Structured data, on the other hand, is what computers excel at handling. Structured data is data that is divided up into fields and records. For the most part, the fields and records are fixed-length. Because the data is divided into fixed-length records and fixed-format fields, the computer can interpret the data. Structured data can contain variable-length fields, but at that point you are usually better off with a database.^[1]

This chapter deals with reading and writing simple fixed-length records. Let's say we wanted to store some basic information about people we know. We could imagine the following example fixed-length record about people:

Firstname - 40 bytes
Lastname - 40 bytes
Address - 240 bytes
Age - 4 bytes

In this, everything is character data except for the age, which is simply a numeric field, using a standard 4-byte word (we could just use a single byte for this, but keeping it at a word makes it easier to process).

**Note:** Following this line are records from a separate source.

Relaxed point defects in LiMgBN2 (I-4m2)

Each is one defect in a periodic cell, named by the atoms that it adds and removes. Nearby atoms may have rearranged, and its site needn't be the most stable one. Unless it was free, the lattice is the bulk crystal's, which may come from another functional.

One N vacancy (B16Li16Mg16N31, charge -1, atomic moments summing to 0.7 μB), loosely relaxed in r2SCAN+rVV10:
79
Lattice="7.5166 7.5166 0 -7.5166 7.5166 0 0 7.5166 8.8596" pbc="T T T"
B -3.714 7.517 0.002
B 3.717 7.515 0.013
B 0.065 14.974 0.237
N 0.004 3.837 1.322
N -3.686 7.505 1.339
N 0.005 7.495 1.337
N 0.003 11.155 1.324
N -3.757 11.266 1.333
N 3.758 11.264 1.335
N 3.711 7.503 1.35
Mg 0.012 13.139 1.941
Mg 0.014 1.872 1.978
Li -5.591 7.503 2.067
Li 5.594 7.501 2.117
Li -1.859 3.751 2.217
Li 1.869 3.756 2.222
Li -1.876 7.502 2.245
Li 1.882 7.5 2.249
Mg -3.751 9.382 2.209
Mg 3.759 9.387 2.213
Li -1.852 11.253 2.217
Li 1.86 11.253 2.217
Mg -3.753 13.139 2.221
Mg 3.755 13.146 2.214
Mg 0.004 5.648 2.272
Mg 0.003 9.348 2.263
N -5.674 9.344 3.023
N 5.689 9.343 3.017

In programming, you often have certain definitions that you will use over and over again within the program, or perhaps within several programs. It is good to separate these out into files that are simply included into the assembly language files as needed. For example, in our next programs we will need to access the different parts of the record above. This means we need to know the offsets of each field from the beginning of the record in order to access them using base pointer addressing. The following constants describe the offsets to the above structure. Put them in a file named record-def.s:

 .equ RECORD_FIRSTNAME, 0
.equ RECORD_LASTNAME, 40
.equ RECORD_ADDRESS, 80
.equ RECORD_AGE, 320

.equ RECORD_SIZE, 324

In addition, there are several constants that we have been defining over and over in our programs, and it is useful to put them in a file, so that we don't have to keep entering them. Put the following constants in a file called linux.s:

 #Common Linux Definitions

#System Call Numbers
.equ SYS_EXIT, 1
.equ SYS_READ, 3
.equ SYS_WRITE, 4
.equ SYS_OPEN, 5
.equ SYS_CLOSE, 6
.equ SYS_BRK, 45
#System Call Interrupt Number
.equ LINUX_SYSCALL, 0x80

#Standard File Descriptors
.equ STDIN, 0
.equ STDOUT, 1
.equ STDERR, 2

#Common Status Codes
.equ END_OF_FILE, 0

We will write three programs in this chapter using the structure defined in record-def.s. The first program will build a file containing several records as defined above. The second program will display the records in the file. The third program will add 1 year to the age of every record.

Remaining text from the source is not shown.